BEGIN GIVEN PASSAGE
0

I have to scrape something where part of the information is on one page, and then there's a link on that page that contains more information and then another url where the 3rd piece of information is available.

How do I go about setting up my callbacks in order to have all this information together? Will I have to use a database in this case or can it still be exported to CSV?

Crypto
  • 1,217
  • 3
  • 17
  • 33
  • Possible duplicate of [how do i merge results from target page to current page in scrapy?](https://stackoverflow.com/questions/8467700/how-do-i-merge-results-from-target-page-to-current-page-in-scrapy) – gdvalderrama May 10 '19 at 12:27

1 Answers1

1

The first thing to say is that you have the right idea - callbacks are the solution. I have seen some use of urllib or similar to fetch dependent pages, but it's far preferable to fully leverage the Scrapy download mechanism than employ some synchronous call from another library.
END GIVEN PASSAGE
BRIEF:
Use the forum thread on scraping linked pages to answer these short questions.
(a) Which file format does the asker mention for the export?
(b) On what date did gdvalderrama post the comment about a possible duplicate?
(c) Which library does the answer name as one it has seen used to fetch dependent pages?
BEGIN INFORMATION
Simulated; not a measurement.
{"formula": "NaTl3Zn2F8", "space_group": "P-3m1", "property": "refractive index and optical absorption", "method": {"name": "r²SCAN by independent particles, moved to HSE06's gap, without excitons, local fields, phonons or spin–orbit coupling", "program": "dft", "known_error": "In our tests on 54 crystals with direct gaps over 1.2 eV, it missed the refractive index measured below the gap by 3% on average, while Abbe numbers were about a quarter too high, and absorption near the edge was often only half the measured."}, "notes": ["The onsets share the error of HSE06's gap. In our tests on ten halides of Tl or Pb, HSE06 without spin–orbit coupling missed the measured gap by 0.3 eV on average, either way.", "In our tests on five halides of Tl or Pb, HSE06's gap with the coupling was 0.4 to 1.0 eV narrower than the measured one.", "The remaining notes are on the crystal's structure and ground state.", "Without spin–orbit coupling, the gap in r²SCAN of a halide of Tl or Pb is typically about 10% too narrow.", "With spin–orbit coupling a gap in r²SCAN is usually too narrow, so it needn't be nearer the real one than the gap without."], "caution": "Some of these results are doubtful; see the notes after them.", "structure": {"cell": {"a": 5.981, "c": 7.711}, "sites": [["Na", "1a", 0, 0, 0], ["Tl", "1b", 0, 0, 0.5], ["Tl", "2d", "1/3", "2/3", 0.1444], ["Zn", "2d", "1/3", "2/3", 0.7063], ["F", "2d", "1/3", "2/3", 0.4639], ["F", "6i", 0.1652, 0.8348, 0.8062]], "relaxed_in": "r²SCAN", "starting_structure": "a calculated one from the Alexandria database"}, "values": {"refractive_index_at_long_wavelengths": 1.71, "electronic_permittivity": 2.93, "refractive_index_at_589_nm": 1.74, "refractive_index_at_589_nm_by_polarisation": {"across c": 1.73, "along c": 1.77}, "birefringence_at_long_wavelengths": 0.03, "birefringence_at_589_nm": 0.033, "abbe_number": 31, "onset_of_direct_absorption_at_1_per_μm_eV": 5.14, "onset_above_band_gap_eV": 0.07, "onset_of_direct_absorption_at_10_per_μm_eV": 5.27, "direct_absorption_at_589_nm_per_μm": 0, "efficiency_of_an_ideal_solar_cell_0.5_μm_thick_by_direct_absorption_percent": 0.0}, "ground_state": {"method": "r²SCAN", "program": "dft", "energy_above_hull_meV_per_atom": 62, "magnetic_order": "none"}, "notes_on_the_results": {"notes": ["Every transition is moved up by 0.83 eV, which makes the least direct gap 5.14 eV, as in HSE06. The band gap in HSE06 is 5.07 eV, and without phonons nothing is absorbed between the two.", "The transition across r²SCAN's least direct gap, at L, is allowed: its Kane energy 2|p|²/m is 2.40 eV, as a mean over polarisations (1.7 across c and 3.9 along c). That is summed over the 2 transitions within about 0.03 eV of the lowest.", "Up to 12 eV, the mean ε₂, smoothed by 0.1 eV, has peaks of 3.6 at 6.6 eV and 3.3 at 9.2 eV.", "Spin–orbit coupling, which is left out, narrows the least direct gap by 0.16 eV, and may move the onsets by as much."]}, "run_times": {"this_property": ["HSE06 single point with band energies (14 atoms, 36 k-points, bands at 3 k-points): 22 s on 16 vCPUs (Intel Xeon).", "r²SCAN single point with independent-particle optics (14 atoms, 100 k-points, 113 bands, k·p interpolation between the k-points): 43 s on 4 vCPUs (Intel Xeon).", "r²SCAN single point with independent-particle optics (14 atoms, 100 k-points, 1 k-point for the optics, 27 empty bands): 16 s on 4 vCPUs (Intel Xeon).", "Together these used 9.8 vCPU-minutes."]}}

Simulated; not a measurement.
{"formula": "HfNi7As2", "space_group": "I4/mmm", "property": "Bader charges", "method": {"name": "r²SCAN, with Bader's analysis of the density", "program": "our DFT code", "known_error": "In our tests on over 100 crystals, our DFT code's and VASP's mean charges of an element differed by 0.01 e in the median, and by about 0.3 e at most, in perchlorates, where our DFT code's match a calculation with all the electrons."}, "notes": ["Sites are numbered by element in the order of the structure's list, and are given only where an element's atoms differ by 0.05 e or more.", "A Bader charge is not an oxidation state: in a salt it's usually smaller, and in an alloy it also counts how the atoms share the space.", "Our own script averages the atoms' charges, and gives any maximum of the density on a bond between two like atoms of a non-metal or metalloid to those atoms.", "Electrons between the atoms, as in an electride, count as an atom's unless the density has a maximum there.", "The values leave out spin–orbit coupling."], "caution": "The crystal's structure or ground state is in some doubt; see the notes after the results.", "structure": {"cell": {"a": 3.707, "c": 18.946}, "sites": [["Hf", "2a", 0, 0, 0], ["Ni", "2b", 0, 0, 0.5], ["Ni", "4d", 0, 0.5, 0.25], ["Ni", "8g", 0, 0.5, 0.0981], ["As", "4e", 0, 0, 0.3259]], "relaxed_in": "r²SCAN", "starting_structure": "a calculated one from the Alexandria database"}, "values": {"mean_charges_e": {"Hf": 1.61, "Ni": -0.15, "As": -0.29}, "charges_of_unlike_sites_e": {"Ni1": -0.49, "Ni2": 0.16, "Ni3": -0.22}, "mean_basin_volumes_Å3": {"Hf": 12.1, "Ni": 12.4, "As": 15.6}}, "ground_state": {"method": "r²SCAN", "program": "our DFT code", "energy_above_hull_meV_per_atom": 47, "magnetic_order": "ferromagnetic", "kind_of_order_is_decided_in_this_method": false}, "notes_on_the_results": {"notes": ["The remaining notes are on the crystal's structure and ground state.", "The magnetic order is undecided, since the lowest states are too close to rank with confidence. DFT often gives a metal weak moments that the real one lacks, so this one's may not be real."]}, "run_times": {"this_property": ["Our DFT code, r²SCAN single point with Bader charges (10 atoms, 784 k-points, spin-polarised): 47 s on 16 vCPUs (AMD EPYC)."]}}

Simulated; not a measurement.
{"formula": "Ba3F8", "space_group": "Cm", "property": "band gap and magnetic moments under pressure", "method": {"name": "r²SCAN, from cells of slightly less and more volume with the shape and atoms relaxed, at 0 K", "program": "dft", "known_error": "In our tests of r²SCAN on nine mostly stiff crystals without moments, the gap's dE/d ln V was on average 1.0 eV from the measured one and its dE/dP 7 meV per GPa, though a soft crystal's error per GPa can be many times that, and those tests say nothing of a magnet's slopes."}, "notes": ["The remaining notes are on the crystal's structure and ground state.", "Where the moments lie on non-metals, the gap in r²SCAN can be far narrower than a hybrid functional's.", "r²SCAN can choose the wrong magnetic order, or give one to a crystal that really has none."], "caution": "Some of these results are doubtful; see the notes after them.", "values": {"gap_slope_with_pressure_meV_per_GPa": -19.0, "gap_slope_with_log_volume_eV": 0.59, "least_direct_gap_slope_with_log_volume_eV": 0.5, "log_moment_slope_with_log_volume": 0.02, "hydrostatic_bulk_modulus_GPa": 30.9}, "structure": {"cell": {"a": 7.738, "b": 11.626, "c": 4.328, "beta": 94.58}, "sites": [["Ba", "2a", 0, 0, 0], ["Ba", "4b", 0.0308, 0.3181, 0.4941], ["F", "2a", 0.4301, 0, 0.1047], ["F", "2a", 0.6386, 0, 0.8808], ["F", "4b", 0.1124, 0.2192, 0.0089], ["F", "4b", 0.2144, 0.0832, 0.5301], ["F", "4b", 0.3554, 0.3732, 0.4862]], "relaxed_in": "r²SCAN", "starting_structure": "a calculated one from the Alexandria database"}, "ground_state": {"method": "r²SCAN", "program": "dft", "energy_above_hull_meV_per_atom": 74, "band_gap_eV": 1.5, "magnetic_order": "ferromagnetic", "kind_of_order_is_decided_in_this_method": false}, "notes_on_the_results": {"notes": ["With 2% less and more volume (steps of 0.02 in ln V), and the shape and atoms relaxed, in the same magnetic order, the pressure changes by +0.63 and −0.61 GPa, which is a bulk modulus of 30.9 GPa. Each 1% of volume changes a by 0.58%, b by −0.03% and c by 0.42%, and the angles too.", "The r²SCAN gap changes by −12 meV when squeezed and by +11 meV when stretched, so dE/d ln V is 0.59 eV and dE/dP is −19.0 meV per GPa.", "The least direct gap changes by −9 meV when squeezed and by +11 meV when stretched, so its dE/d ln V is 0.50 eV and its dE/dP is −16.2 meV per GPa.", "The integral of the spin density's size, which is 0.20 μB per atom, changes by −0.04% when squeezed and by +0.04% when stretched, so d ln m/d ln V is 0.02. The net moment doesn't change.", "A small strain leads to a lower energy, so the structure may be unstable, and these results are for it with its symmetry kept.", "A slope of under 1 eV in the volume is within the method's error, so even its sign is unsure.", "The remaining notes are on the crystal's structure and ground state.", "The magnetic order is undecided, since the lowest states are too close to rank with confidence."]}, "run_times": {"this_property": ["r²SCAN relaxation in a fixed cell, 9 runs (11 atoms, 200 k-points, spin-polarised): from 19 s to 37 s (both of those: 4 steps) on 16 vCPUs (AMD EPYC), summing to 4.7 min.", "r²SCAN single point with band energies, 3 runs (11 atoms, 200 k-points, spin-polarised): from 16 s (bands at 36 k-points) to 21 s (bands at 67 k-points) on 16 vCPUs (AMD EPYC), summing to 56 s.", "Together these used 90 vCPU-minutes."]}}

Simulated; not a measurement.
{"formula": "Ni3Zn2Ge", "space_group": "Cmmm", "property": "plasma frequency and Fermi velocity", "method": {"name": "r²SCAN", "program": "The DFT code and BoltzTraP2 26.3.1", "known_error": "In our tests on 28 metals, its plasma frequencies missed the measured ones by 13% in the median and were mostly too high, most of all in the magnets Fe and FeSn, at 1.7 and 2.6 times the measured."}, "notes": ["BoltzTraP2 interpolated the bands from 1210 irreducible k-points. The sums over the Fermi surface are at 300 K, without spin–orbit coupling. The plasma frequency is Drude's, unscreened. All electrons are taken to have one mean free path λ, which isn't calculated. Correlations that make electrons heavier are left out."], "caution": "The crystal's structure or ground state is in some doubt; see the notes after the results.", "structure": {"cell": {"a": 4.031, "b": 12.146, "c": 2.891}, "sites": [["Ni", "2a", 0, 0, 0], ["Ni", "4i", 0, 0.344, 0], ["Zn", "4j", 0, 0.1749, 0.5], ["Ge", "2c", 0.5, 0, 0.5]], "relaxed_in": "r²SCAN", "starting_structure": "a calculated one from the Alexandria database"}, "values": {"plasma_frequency_eV": 6.09, "rms_fermi_velocity_1e5_m_per_s": 5.91, "resistivity_times_mean_free_path_1e-16_ohm_m2": 8.12, "lowest_plasma_frequency_eV": 5.89, "highest_plasma_frequency_eV": 6.4, "resistivity_times_mean_free_path_along_best_axis_1e-16_ohm_m2": 7.52, "resistivity_times_mean_free_path_along_worst_axis_1e-16_ohm_m2": 9.0}, "ground_state": {"method": "r²SCAN", "program": "dft", "energy_above_hull_meV_per_atom": 29, "magnetic_order": "none"}, "notes_on_the_results": {"notes": ["The plasma frequency is 6.40 eV along c, 5.98 along a and 5.89 along b, with a root mean square of 6.09. On their own k-mesh, these sums have 0.48 states per eV and atom at the Fermi level.", "The resistivity times λ is 7.52 × 10⁻¹⁶ Ω m² along c, 7.97 along a and 9.00 along b, with a harmonic mean of 8.12.", "The remaining notes are on the crystal's structure and ground state.", "Another structure of this formula, one from Alexandria in space group P-3m1, lies 13 meV per atom below the crystal."]}, "run_times": {"this_property": ["r²SCAN single point with band energies, 3 runs (6 atoms, 640 k-points): from 20 s (bands at 320 k-points) to 38 s (bands at 190 k-points) on 4 vCPUs, summing to 80 s.", "r²SCAN single point with band energies, 2 runs (6 atoms, 640 k-points): 11 s (bands at 1,210 k-points) and 13 s (bands at 456 k-points) on 16 vCPUs.", "BoltzTraP2, band interpolation and Boltzmann transport, 3 runs (6 atoms, 4 bands): from 9 s (190 irreducible k-points) to 16 s (1,210 irreducible k-points) on 4 vCPUs (AMD EPYC), summing to 36 s.", "Together these used 14 vCPU-minutes."]}}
END INFORMATION
RESULT OF THIS EXERCISE:
(a) CSV
(b) May 10 '19
(c) urllib